### Work to be completed
What lines in the material hold the string "energy"? Copy out each of them.

### Records for this exercise
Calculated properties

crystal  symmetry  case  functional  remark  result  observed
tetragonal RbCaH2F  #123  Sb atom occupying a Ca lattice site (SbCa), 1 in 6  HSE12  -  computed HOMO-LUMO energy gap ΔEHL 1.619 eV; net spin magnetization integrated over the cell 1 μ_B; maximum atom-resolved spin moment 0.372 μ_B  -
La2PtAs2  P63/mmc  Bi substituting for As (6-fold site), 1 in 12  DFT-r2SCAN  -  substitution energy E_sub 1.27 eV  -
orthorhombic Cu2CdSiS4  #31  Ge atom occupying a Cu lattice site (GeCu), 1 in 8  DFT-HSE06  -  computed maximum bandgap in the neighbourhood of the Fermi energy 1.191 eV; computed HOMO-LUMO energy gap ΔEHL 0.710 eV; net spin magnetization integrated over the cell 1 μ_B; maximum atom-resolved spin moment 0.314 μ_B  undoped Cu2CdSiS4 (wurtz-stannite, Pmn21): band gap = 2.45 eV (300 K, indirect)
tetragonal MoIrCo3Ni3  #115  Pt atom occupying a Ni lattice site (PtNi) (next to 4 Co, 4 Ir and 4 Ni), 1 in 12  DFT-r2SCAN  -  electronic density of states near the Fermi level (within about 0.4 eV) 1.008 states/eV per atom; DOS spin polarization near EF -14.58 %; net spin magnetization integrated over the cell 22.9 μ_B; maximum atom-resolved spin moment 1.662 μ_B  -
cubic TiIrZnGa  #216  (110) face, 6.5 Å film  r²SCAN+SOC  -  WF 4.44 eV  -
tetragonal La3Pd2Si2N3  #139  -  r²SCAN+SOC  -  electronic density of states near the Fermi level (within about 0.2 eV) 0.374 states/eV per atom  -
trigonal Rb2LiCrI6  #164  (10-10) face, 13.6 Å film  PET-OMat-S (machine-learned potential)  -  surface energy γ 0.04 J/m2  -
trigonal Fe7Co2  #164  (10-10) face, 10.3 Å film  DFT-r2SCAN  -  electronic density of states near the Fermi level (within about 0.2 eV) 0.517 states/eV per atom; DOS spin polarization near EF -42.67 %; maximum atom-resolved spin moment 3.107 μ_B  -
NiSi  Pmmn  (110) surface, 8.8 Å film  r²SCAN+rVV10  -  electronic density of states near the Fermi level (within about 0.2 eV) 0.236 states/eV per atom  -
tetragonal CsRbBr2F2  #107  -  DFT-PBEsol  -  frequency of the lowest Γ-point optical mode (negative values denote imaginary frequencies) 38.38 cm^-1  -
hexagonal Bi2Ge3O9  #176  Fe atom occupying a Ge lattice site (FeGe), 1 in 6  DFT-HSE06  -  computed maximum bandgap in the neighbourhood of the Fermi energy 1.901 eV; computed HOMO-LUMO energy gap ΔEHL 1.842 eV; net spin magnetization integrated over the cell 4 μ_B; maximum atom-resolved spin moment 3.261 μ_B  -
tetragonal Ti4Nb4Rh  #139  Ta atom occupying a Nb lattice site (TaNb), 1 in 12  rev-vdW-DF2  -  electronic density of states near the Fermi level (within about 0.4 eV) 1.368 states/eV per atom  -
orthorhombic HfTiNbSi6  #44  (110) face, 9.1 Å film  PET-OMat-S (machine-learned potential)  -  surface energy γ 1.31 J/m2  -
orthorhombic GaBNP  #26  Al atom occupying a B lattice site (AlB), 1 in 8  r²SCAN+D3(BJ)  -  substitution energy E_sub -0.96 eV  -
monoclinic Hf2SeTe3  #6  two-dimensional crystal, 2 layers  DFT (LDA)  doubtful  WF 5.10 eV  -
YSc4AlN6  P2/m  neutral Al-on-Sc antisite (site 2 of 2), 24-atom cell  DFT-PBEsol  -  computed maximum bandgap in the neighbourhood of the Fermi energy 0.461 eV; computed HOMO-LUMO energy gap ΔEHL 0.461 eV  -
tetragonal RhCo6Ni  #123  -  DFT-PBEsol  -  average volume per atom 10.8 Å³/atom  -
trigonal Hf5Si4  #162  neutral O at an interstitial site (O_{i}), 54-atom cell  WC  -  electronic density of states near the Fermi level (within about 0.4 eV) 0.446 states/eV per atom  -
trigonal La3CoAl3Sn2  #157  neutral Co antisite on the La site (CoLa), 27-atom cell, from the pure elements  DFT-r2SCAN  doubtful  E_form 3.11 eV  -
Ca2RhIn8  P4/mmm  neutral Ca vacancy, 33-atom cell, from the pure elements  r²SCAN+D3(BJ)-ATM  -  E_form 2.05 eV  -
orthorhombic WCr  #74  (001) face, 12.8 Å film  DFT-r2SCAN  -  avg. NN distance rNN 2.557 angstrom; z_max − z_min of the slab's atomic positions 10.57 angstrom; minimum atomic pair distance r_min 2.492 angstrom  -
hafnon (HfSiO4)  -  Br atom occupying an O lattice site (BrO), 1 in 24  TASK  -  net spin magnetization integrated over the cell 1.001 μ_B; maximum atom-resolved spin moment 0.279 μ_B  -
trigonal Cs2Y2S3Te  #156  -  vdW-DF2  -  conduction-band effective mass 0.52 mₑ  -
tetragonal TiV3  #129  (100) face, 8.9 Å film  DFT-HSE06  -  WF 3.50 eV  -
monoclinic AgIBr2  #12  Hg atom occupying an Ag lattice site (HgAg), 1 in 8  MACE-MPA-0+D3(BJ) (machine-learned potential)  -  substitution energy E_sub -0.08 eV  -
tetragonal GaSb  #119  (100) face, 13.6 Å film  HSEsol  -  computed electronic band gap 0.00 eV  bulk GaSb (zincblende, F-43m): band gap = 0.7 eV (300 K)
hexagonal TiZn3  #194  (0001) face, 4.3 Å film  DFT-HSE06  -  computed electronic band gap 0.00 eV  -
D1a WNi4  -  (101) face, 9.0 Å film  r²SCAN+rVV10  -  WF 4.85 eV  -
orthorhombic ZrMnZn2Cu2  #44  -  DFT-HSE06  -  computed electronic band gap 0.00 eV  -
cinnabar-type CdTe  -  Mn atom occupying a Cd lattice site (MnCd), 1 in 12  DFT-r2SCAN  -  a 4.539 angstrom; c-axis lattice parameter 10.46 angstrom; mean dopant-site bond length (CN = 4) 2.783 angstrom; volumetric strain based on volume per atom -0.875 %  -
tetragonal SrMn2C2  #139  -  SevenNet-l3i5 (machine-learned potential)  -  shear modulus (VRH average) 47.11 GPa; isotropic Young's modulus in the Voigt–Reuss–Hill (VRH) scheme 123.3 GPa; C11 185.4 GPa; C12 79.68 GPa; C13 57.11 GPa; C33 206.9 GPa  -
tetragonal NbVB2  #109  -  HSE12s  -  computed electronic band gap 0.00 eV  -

### Answer to the problem
tetragonal RbCaH2F  #123  Sb atom occupying a Ca lattice site (SbCa), 1 in 6  HSE12  -  computed HOMO-LUMO energy gap ΔEHL 1.619 eV; net spin magnetization integrated over the cell 1 μ_B; maximum atom-resolved spin moment 0.372 μ_B  -
La2PtAs2  P63/mmc  Bi substituting for As (6-fold site), 1 in 12  DFT-r2SCAN  -  substitution energy E_sub 1.27 eV  -
orthorhombic Cu2CdSiS4  #31  Ge atom occupying a Cu lattice site (GeCu), 1 in 8  DFT-HSE06  -  computed maximum bandgap in the neighbourhood of the Fermi energy 1.191 eV; computed HOMO-LUMO energy gap ΔEHL 0.710 eV; net spin magnetization integrated over the cell 1 μ_B; maximum atom-resolved spin moment 0.314 μ_B  undoped Cu2CdSiS4 (wurtz-stannite, Pmn21): band gap = 2.45 eV (300 K, indirect)
trigonal Rb2LiCrI6  #164  (10-10) face, 13.6 Å film  PET-OMat-S (machine-learned potential)  -  surface energy γ 0.04 J/m2  -
hexagonal Bi2Ge3O9  #176  Fe atom occupying a Ge lattice site (FeGe), 1 in 6  DFT-HSE06  -  computed maximum bandgap in the neighbourhood of the Fermi energy 1.901 eV; computed HOMO-LUMO energy gap ΔEHL 1.842 eV; net spin magnetization integrated over the cell 4 μ_B; maximum atom-resolved spin moment 3.261 μ_B  -
orthorhombic HfTiNbSi6  #44  (110) face, 9.1 Å film  PET-OMat-S (machine-learned potential)  -  surface energy γ 1.31 J/m2  -
orthorhombic GaBNP  #26  Al atom occupying a B lattice site (AlB), 1 in 8  r²SCAN+D3(BJ)  -  substitution energy E_sub -0.96 eV  -
YSc4AlN6  P2/m  neutral Al-on-Sc antisite (site 2 of 2), 24-atom cell  DFT-PBEsol  -  computed maximum bandgap in the neighbourhood of the Fermi energy 0.461 eV; computed HOMO-LUMO energy gap ΔEHL 0.461 eV  -
monoclinic AgIBr2  #12  Hg atom occupying an Ag lattice site (HgAg), 1 in 8  MACE-MPA-0+D3(BJ) (machine-learned potential)  -  substitution energy E_sub -0.08 eV  -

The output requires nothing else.